Artists, however, aren’t like that. Writers write what they can; they write books about the stories or people that have moved them, without analysing, necessarily, the effects their work will have on their readers. They certainly don’t view it as scientific enterprise in which the rewards are bestowed on those who work at the frontiers of knowledge. Perhaps they should, but they don’t; and the other deterrent fact about war as a subject or background for fiction is that it is so disgusting. Which writer would willingly immerse himself for two or three years in this drab world of units and numbers, of industrial metal and meaningless death, without women or children or costume or domestic drama or even interesting food and drink? Laboratory of souls maybe, they would reply, but what a repellent and austere one.
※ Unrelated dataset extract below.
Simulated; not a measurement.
{"material": "amorphous In₆₈Ga₂₀Zn₁₂ oxide", "family": "amorphous oxide semiconductors", "design": {"base": "In", "second": "Zn", "second_percent": 12, "third": "Ga", "third_percent": 20, "fourth": null, "fourth_percent": 0}, "nominal_atomic_percent": {"Ga": 8.2, "In": 27.87, "O": 59.02, "Zn": 4.92}, "method": "One cell of this glass, which learned potentials quenched from the melt and DFT then relaxed. One cell's values scatter about the glass's. Springs kept the hot anions from pairing. So fast a quench leaves more disorder than a real glass has, and the composition may really crystallise or unmix. VASP then calculated the cells in r²SCAN+rVV10 at one k-point, without spin. A cell counts as relaxed if no force is over 0.15 eV/Å. A learned potential proposes how the ions follow a strain or a field, and directions in which it slides are pinned. That can leave one cell's modulus a fifth too high. The moduli are Voigt's averages, an upper bound. Neighbours are counted within 1.32 times the cation's usual distance to its three nearest anions, and their means are over the cations. The mean bond length averages each kind of bond's median. The formation energy is from the elements' crystals and molecules, whose runs had their own cutoff and k-meshes, with no correction. The electrons' responses are plain r²SCAN's. The spectrum is of independent electrons on a finer mesh, with the empty bands raised by HSE06's shift. Tauc's line is fitted where α is 30,000 to 200,000 per cm, and no gap is given where it ends well below the cells' lowest transitions. The index is at 633 nm, from ε∞ in a finite field, with that spectrum's dispersion.", "check_against_measurements": {"summary": "Against measurements on dense films and bulk glasses of oxides and oxynitrides, this method's mean error, and its root-mean-square error in a change, were: density 1% low and 5% (45 cases); Young's modulus 18% low and 21% (29 cases); index 1% high and 3% (34 cases); dielectric constant κ 3% low and 37% (76 cases); Tauc gap 13% low and 23% (31 cases, and 1 with no value). Over amorphous materials of all sorts, they were 1% high and 2% for 50 bond lengths, and 1% high and 13% for 53 coordination numbers. No formation energy or thermal conductivity was compared.", "properties": {"density": {"bar": "met", "least_change_taken_as_resolved": "12%"}, "Young's modulus": {"bar": "missed, with an error in a change of 21% (23% among films), against a bar of 11% and 64% for predicting no change", "least_change_taken_as_resolved": "26%"}, "refractive index": {"bar": "missed, with an error in a change of 4.1% among films, against a bar of 3.5% and 19% for predicting no change", "least_change_taken_as_resolved": "7%"}, "dielectric constant κ": {"bar": "missed, with an error in a change of 37% (45% among films), against a bar of 15% and 90% for predicting no change", "least_change_taken_as_resolved": "57%"}, "mean bond length": {"bar": "missed, with an error in a change of 2.7% among films, against a bar of 2% and 22% for predicting no change", "least_change_taken_as_resolved": "4%"}, "mean coordination number": {"bar": "missed, with an error in a change of 13% (15% among films), against a bar of 10% and 69% for predicting no change", "least_change_taken_as_resolved": "17%"}}}, "atoms_in_the_cell": {"Ga": 9, "In": 27, "O": 59, "Zn": 5}, "density_g_per_cm3": 6.55, "youngs_modulus_gpa": 102.917, "mean_coordination": 5.171, "mean_bond_length_angstrom": 2.091, "formation_energy_ev_per_atom": -1.815, "static_dielectric_constant": 15.557, "bulk_modulus_gpa": 105.852, "shear_modulus_gpa": 38.461, "hse06_gap_between_levels_at_gamma_ev": 2.363, "failures": [], "structure_from_the_learned_potential": {"cubic_cell_side_angstrom": 10.846, "positions_angstrom": {"Ga": [[3.172, 0.773, 7.811], [10.286, 5.952, 4.351], [4.284, 4.361, 2.818], [4.11, 3.811, 7.639], [0.606, 4.336, 1.706], [4.338, 2.233, 4.99], [2.237, 7.274, 3.127], [6.621, 6.892, 7.268], [1.48, 3.728, 4.987]], "In": [[9.927, 2.189, 3.126], [8.675, 6.523, 1.5], [6.146, 10.326, 6.724], [0.231, 10.139, 8.657], [8.71, 1.251, 9.114], [3.425, 2.337, 0.343], [2.861, 5.626, 10.677], [7.026, 4.685, 4.329], [0.115, 0.94, 5.912], [0.366, 7.898, 0.317], [6.046, 4.949, 10.132], [10.668, 9.225, 3.321], [1.183, 3.217, 8.645], [3.541, 8.238, 8.693], [2.754, 9.463, 5.616], [8.314, 8.452, 9.324], [5.163, 7.225, 1.774], [2.978, 9.89, 0.821], [7.404, 7.928, 4.24], [0.637, 6.51, 7.332], [5.88, 0.005, 10.161], [9.058, 5.048, 9.534], [6.513, 2.272, 1.643], [3.726, 6.302, 5.913], [7.344, 1.606, 4.488], [0.274, 0.911, 0.497], [8.22, 10.148, 1.281]], "O": [[4.781, 6.51, 10.652], [9.589, 0.103, 7.324], [3.107, 3.47, 3.982], [7.622, 1.232, 0.157], [2.282, 7.843, 7.024], [2.875, 4.578, 8.753], [2.184, 0.934, 1.475], [7.092, 7.842, 2.199], [0.282, 4.42, 3.616], [0.935, 2.039, 4.257], [9.181, 8.805, 4.728], [10.033, 0.216, 2.132], [7.809, 4.862, 0.393], [7.803, 3.418, 5.787], [0.639, 7.291, 4.054], [2.775, 1.786, 9.282], [6.918, 9.157, 10.711], [10.509, 2.836, 1.263], [1.122, 9.889, 10.52], [9.606, 8.499, 1.668], [5.903, 1.49, 5.965], [3.448, 7.79, 4.456], [9.922, 5.714, 6.135], [7.392, 8.652, 7.434], [10.303, 8.256, 7.942], [1.154, 10.256, 4.538], [0.123, 5.028, 8.798], [5.557, 5.639, 3.161], [8.555, 3.258, 8.409], [2.027, 3.897, 0.57], [2.024, 7.334, 9.929], [0.017, 5.984, 1.305], [6.807, 6.45, 5.547], [3.997, 9.878, 9.833], [5.531, 2.9, 3.64], [8.629, 5.993, 3.543], [6.742, 0.66, 8.367], [9.348, 10.209, 10.011], [3.417, 2.283, 6.708], [3.134, 5.98, 2.12], [5.547, 3.46, 8.768], [4.107, 10.111, 7.194], [4.894, 3.778, 1.038], [4.825, 7.084, 7.571], [10.846, 1.606, 9.403], [0.424, 2.977, 6.631], [4.818, 4.524, 6.108], [1.638, 8.607, 1.967], [7.999, 3.071, 2.986], [6.108, 9.434, 4.886], [9.402, 7.043, 10.321], [4.424, 9.117, 2.052], [4.899, 1.007, 0.826], [1.599, 10.829, 7.198], [1.899, 5.257, 5.977], [7.334, 6.109, 8.748], [3.808, 0.464, 4.357], [9.27, 1.035, 4.718], [6.918, 0.362, 2.746]], "Zn": [[6.783, 2.791, 7.394], [2.167, 0.842, 3.419], [9.479, 3.882, 6.68], [9.233, 9.145, 6.542], [5.249, 10.29, 3.343]]}}, "structure_relaxed_by_dft": {"cubic_cell_side_angstrom": 10.821, "positions_angstrom": {"Ga": [[3.174, 0.76, 7.796], [10.255, 5.955, 4.371], [4.27, 4.38, 2.777], [4.093, 3.8, 7.616], [0.608, 4.325, 1.717], [4.337, 2.286, 4.98], [2.236, 7.263, 3.116], [6.605, 6.863, 7.258], [1.478, 3.718, 4.99]], "In": [[9.911, 2.181, 3.121], [8.654, 6.505, 1.507], [6.143, 10.32, 6.706], [0.239, 10.1, 8.632], [8.69, 1.238, 9.086], [3.42, 2.332, 0.347], [2.827, 5.615, 10.65], [6.998, 4.67, 4.303], [0.12, 0.928, 5.9], [0.358, 7.886, 0.311], [6.006, 4.957, 10.101], [10.645, 9.214, 3.322], [1.184, 3.198, 8.628], [3.553, 8.186, 8.688], [2.761, 9.43, 5.605], [8.303, 8.423, 9.303], [5.163, 7.245, 1.737], [2.968, 9.882, 0.82], [7.364, 7.905, 4.228], [0.669, 6.494, 7.361], [5.858, 0.008, 10.139], [9.038, 5.011, 9.54], [6.525, 2.292, 1.622], [3.761, 6.257, 5.862], [7.335, 1.601, 4.479], [0.256, 0.897, 0.491], [8.181, 10.096, 1.293]], "O": [[4.74, 6.54, 10.595], [9.556, 0.091, 7.311], [3.092, 3.49, 3.948], [7.607, 1.225, 0.149], [2.284, 7.842, 7.016], [2.867, 4.575, 8.739], [2.172, 0.942, 1.467], [7.086, 7.873, 2.178], [0.266, 4.413, 3.627], [0.934, 2.03, 4.244], [9.159, 8.746, 4.718], [10.005, 0.21, 2.137], [7.762, 4.842, 0.415], [7.802, 3.42, 5.764], [0.646, 7.285, 4.063], [2.772, 1.77, 9.274], [6.881, 9.12, 10.67], [10.478, 2.829, 1.247], [1.13, 9.865, 10.492], [9.589, 8.474, 1.674], [5.888, 1.51, 5.954], [3.471, 7.763, 4.438], [9.909, 5.722, 6.164], [7.355, 8.625, 7.419], [10.269, 8.226, 7.942], [1.165, 10.228, 4.535], [0.129, 5.002, 8.807], [5.55, 5.666, 3.125], [8.534, 3.248, 8.401], [2.024, 3.876, 0.574], [1.978, 7.299, 9.862], [0.029, 5.978, 1.313], [6.717, 6.428, 5.521], [3.992, 9.843, 9.813], [5.527, 2.931, 3.596], [8.595, 5.99, 3.551], [6.729, 0.66, 8.348], [9.335, 10.175, 10.012], [3.377, 2.278, 6.691], [3.118, 5.966, 2.091], [5.529, 3.45, 8.748], [4.116, 10.069, 7.179], [4.886, 3.795, 0.994], [4.798, 6.971, 7.581], [10.817, 1.596, 9.371], [0.425, 2.963, 6.619], [4.818, 4.436, 6.041], [1.636, 8.596, 1.956], [8.0, 3.073, 2.978], [6.101, 9.432, 4.873], [9.371, 7.007, 10.309], [4.406, 9.115, 2.053], [4.895, 1.011, 0.846], [1.597, 10.798, 7.18], [1.926, 5.237, 5.994], [7.328, 6.073, 8.733], [3.813, 0.494, 4.35], [9.252, 1.004, 4.71], [6.912, 0.374, 2.733]], "Zn": [[6.771, 2.808, 7.368], [2.176, 0.843, 3.407], [9.463, 3.879, 6.678], [9.202, 9.109, 6.528], [5.233, 10.303, 3.328]]}}, "run_times": ["melt and quench on the learned potential PET-MAD-S 1.6 (with VASP's single points, to correct its pressure), 6 runs (100 atoms): 2,601 to 5,633 s each on 16 vCPUs (AMD EPYC, Intel Xeon).", "r²SCAN+rVV10 relaxation in VASP, 6 runs (100 atoms): 2,373 to 7,822 s each on 16 vCPUs (AMD EPYC, Intel Xeon).", "r²SCAN response to a field in VASP, 4 runs (100 atoms): 1,446 to 3,625 s each on 16 vCPUs (AMD EPYC, Intel Xeon).", "r²SCAN+rVV10 force constants in VASP, 4 runs (100 atoms): 1,786 to 2,514 s each on 16 vCPUs (AMD EPYC).", "r²SCAN+rVV10 elastic constants in VASP, 6 runs (100 atoms): 2,202 to 4,096 s each on 16 vCPUs (AMD EPYC, Intel Xeon).", "HSE06 levels in VASP, 4 runs (100 atoms): 411 to 457 s each on 16 vCPUs (AMD EPYC, Intel Xeon).", "r²SCAN optical spectrum in VASP, 4 runs (100 atoms): 2,112 to 2,553 s each on 16 vCPUs (AMD EPYC)."]}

Well, there are ways round that problem; in fact there are more ways of disarming a reader’s natural disinclination to read about such things than of overcoming the writer’s reluctance to write about them. I remember the reactions of friends and colleagues who asked me what I was writing in the early 1990s when I told them it was a novel set in the First World War. They thought I was insane. No one (or no one they could think of) had written a novel in England about this war since . . . well, since Robert Graves—or perhaps that wasn’t a novel. Anyway, it would be impossible to improve on the great books of the 1920s; war was a subject for decrepit old men in Aldershot bungalows; and, outside the British Legion library, it would have no sale at all. Oddly enough when the novel, Birdsong, came out in 1993 and met with some success, many of the same people assured me it was because I had ‘jumped on a First World War bandwagon’.
It does seem that war has to some extent come back into play as a background or setting for serious fiction, though writers today are unlikely to follow the direct course to the Front of Erich Maria Remarque or even the twisting paths of Evelyn Waugh, whose Sword of Honour trilogy fully digested a personal experience of combat before setting it in a social context. They will look for different angles. The fall-out, the repercussions, the social eddies that begin from the hideous collisions of metal and flesh; the historical, post-Freudian, even the comic or ironic dimensions: these are likely to be of interest to modern writers, at the end of an old century and the start of a new millennium. How did we get here? Has ever there been such a century for killing as the one we have just endured? What did it mean? Have we really thought it through?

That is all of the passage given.